◆ **What you have to do**
Below are several records. Retype exactly those lines running from the one with "-0.162 GPa \\" through the one with "amorphous In-Ga oxide", end lines included, and no others.

---------- Given entries

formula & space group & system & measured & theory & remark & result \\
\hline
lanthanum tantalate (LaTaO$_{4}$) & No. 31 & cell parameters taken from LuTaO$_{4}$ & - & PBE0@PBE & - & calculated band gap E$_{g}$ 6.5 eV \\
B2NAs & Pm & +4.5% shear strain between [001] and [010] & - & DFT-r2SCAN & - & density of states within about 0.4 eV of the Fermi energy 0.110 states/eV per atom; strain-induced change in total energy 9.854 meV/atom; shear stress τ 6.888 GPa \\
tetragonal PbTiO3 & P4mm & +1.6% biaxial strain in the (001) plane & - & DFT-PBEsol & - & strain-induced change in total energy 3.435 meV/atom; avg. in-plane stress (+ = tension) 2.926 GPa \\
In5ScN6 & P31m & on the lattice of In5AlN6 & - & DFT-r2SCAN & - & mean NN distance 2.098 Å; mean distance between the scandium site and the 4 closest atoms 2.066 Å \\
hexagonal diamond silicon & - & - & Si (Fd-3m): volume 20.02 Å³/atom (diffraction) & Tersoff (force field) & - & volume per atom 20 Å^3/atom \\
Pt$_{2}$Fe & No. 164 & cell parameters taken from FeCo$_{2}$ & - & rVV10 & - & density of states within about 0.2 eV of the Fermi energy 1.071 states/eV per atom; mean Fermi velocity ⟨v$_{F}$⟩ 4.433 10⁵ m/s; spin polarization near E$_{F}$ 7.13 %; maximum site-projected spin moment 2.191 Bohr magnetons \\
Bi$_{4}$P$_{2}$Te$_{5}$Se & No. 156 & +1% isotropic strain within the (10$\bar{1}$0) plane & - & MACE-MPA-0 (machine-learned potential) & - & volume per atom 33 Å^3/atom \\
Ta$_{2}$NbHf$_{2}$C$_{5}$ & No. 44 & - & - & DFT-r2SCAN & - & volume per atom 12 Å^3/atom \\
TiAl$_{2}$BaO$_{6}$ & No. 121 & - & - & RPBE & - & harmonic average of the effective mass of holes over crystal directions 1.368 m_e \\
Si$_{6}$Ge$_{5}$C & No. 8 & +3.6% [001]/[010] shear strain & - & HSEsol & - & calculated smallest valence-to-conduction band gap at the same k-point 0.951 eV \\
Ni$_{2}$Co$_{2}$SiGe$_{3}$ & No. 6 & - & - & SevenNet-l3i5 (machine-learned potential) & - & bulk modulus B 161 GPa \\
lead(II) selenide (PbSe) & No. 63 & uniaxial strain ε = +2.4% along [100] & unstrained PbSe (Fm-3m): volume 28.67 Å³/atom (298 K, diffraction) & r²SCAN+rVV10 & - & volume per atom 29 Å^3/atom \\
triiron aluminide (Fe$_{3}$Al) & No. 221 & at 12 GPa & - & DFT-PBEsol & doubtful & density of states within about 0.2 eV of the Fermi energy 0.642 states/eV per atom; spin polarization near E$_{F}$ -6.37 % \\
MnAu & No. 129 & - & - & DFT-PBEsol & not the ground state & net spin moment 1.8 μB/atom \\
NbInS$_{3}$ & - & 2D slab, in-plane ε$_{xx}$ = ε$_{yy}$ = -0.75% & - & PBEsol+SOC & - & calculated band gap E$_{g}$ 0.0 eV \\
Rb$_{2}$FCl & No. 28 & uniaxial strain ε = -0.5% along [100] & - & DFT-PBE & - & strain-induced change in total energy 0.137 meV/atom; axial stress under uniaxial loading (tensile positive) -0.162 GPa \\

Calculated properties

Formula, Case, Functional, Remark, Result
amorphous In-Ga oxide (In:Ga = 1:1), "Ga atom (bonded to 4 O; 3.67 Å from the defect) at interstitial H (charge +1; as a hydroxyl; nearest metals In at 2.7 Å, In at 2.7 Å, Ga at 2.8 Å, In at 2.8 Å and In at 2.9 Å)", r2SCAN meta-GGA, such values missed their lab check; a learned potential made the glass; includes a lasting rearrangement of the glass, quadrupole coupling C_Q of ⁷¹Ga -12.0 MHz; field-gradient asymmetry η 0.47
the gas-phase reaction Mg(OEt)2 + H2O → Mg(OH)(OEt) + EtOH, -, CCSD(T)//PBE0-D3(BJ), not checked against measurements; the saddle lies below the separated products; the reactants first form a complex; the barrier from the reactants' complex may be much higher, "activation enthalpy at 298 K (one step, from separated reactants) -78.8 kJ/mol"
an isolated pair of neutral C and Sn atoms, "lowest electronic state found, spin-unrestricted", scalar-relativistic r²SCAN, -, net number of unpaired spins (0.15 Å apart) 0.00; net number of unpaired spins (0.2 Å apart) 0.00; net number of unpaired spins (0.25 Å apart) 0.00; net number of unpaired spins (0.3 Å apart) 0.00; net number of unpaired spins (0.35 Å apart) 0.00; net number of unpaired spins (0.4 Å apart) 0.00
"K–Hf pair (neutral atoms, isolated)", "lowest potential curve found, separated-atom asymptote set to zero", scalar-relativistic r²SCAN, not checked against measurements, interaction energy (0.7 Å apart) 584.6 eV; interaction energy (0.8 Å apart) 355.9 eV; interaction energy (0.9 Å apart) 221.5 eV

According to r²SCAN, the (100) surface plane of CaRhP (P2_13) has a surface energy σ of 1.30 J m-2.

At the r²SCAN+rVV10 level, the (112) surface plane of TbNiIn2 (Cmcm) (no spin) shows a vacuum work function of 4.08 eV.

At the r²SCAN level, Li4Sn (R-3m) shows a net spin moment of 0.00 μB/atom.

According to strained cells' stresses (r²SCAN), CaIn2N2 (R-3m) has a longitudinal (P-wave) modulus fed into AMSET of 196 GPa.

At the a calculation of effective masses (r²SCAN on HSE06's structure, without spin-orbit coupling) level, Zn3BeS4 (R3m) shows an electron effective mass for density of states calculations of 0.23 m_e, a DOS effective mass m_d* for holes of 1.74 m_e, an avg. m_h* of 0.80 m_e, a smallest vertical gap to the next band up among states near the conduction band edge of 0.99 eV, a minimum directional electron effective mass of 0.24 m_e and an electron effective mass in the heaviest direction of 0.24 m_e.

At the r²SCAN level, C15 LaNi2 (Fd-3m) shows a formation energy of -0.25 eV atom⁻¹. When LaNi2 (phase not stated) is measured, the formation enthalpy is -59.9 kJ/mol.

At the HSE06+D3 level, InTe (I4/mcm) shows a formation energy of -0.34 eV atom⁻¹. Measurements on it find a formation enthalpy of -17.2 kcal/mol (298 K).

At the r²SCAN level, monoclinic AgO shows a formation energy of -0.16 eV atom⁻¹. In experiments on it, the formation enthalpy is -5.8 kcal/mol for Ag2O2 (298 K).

--------------------

◆ **Problem solution**
Rb$_{2}$FCl & No. 28 & uniaxial strain ε = -0.5% along [100] & - & DFT-PBE & - & strain-induced change in total energy 0.137 meV/atom; axial stress under uniaxial loading (tensile positive) -0.162 GPa \\

Calculated properties

Formula, Case, Functional, Remark, Result
amorphous In-Ga oxide (In:Ga = 1:1), "Ga atom (bonded to 4 O; 3.67 Å from the defect) at interstitial H (charge +1; as a hydroxyl; nearest metals In at 2.7 Å, In at 2.7 Å, Ga at 2.8 Å, In at 2.8 Å and In at 2.9 Å)", r2SCAN meta-GGA, such values missed their lab check; a learned potential made the glass; includes a lasting rearrangement of the glass, quadrupole coupling C_Q of ⁷¹Ga -12.0 MHz; field-gradient asymmetry η 0.47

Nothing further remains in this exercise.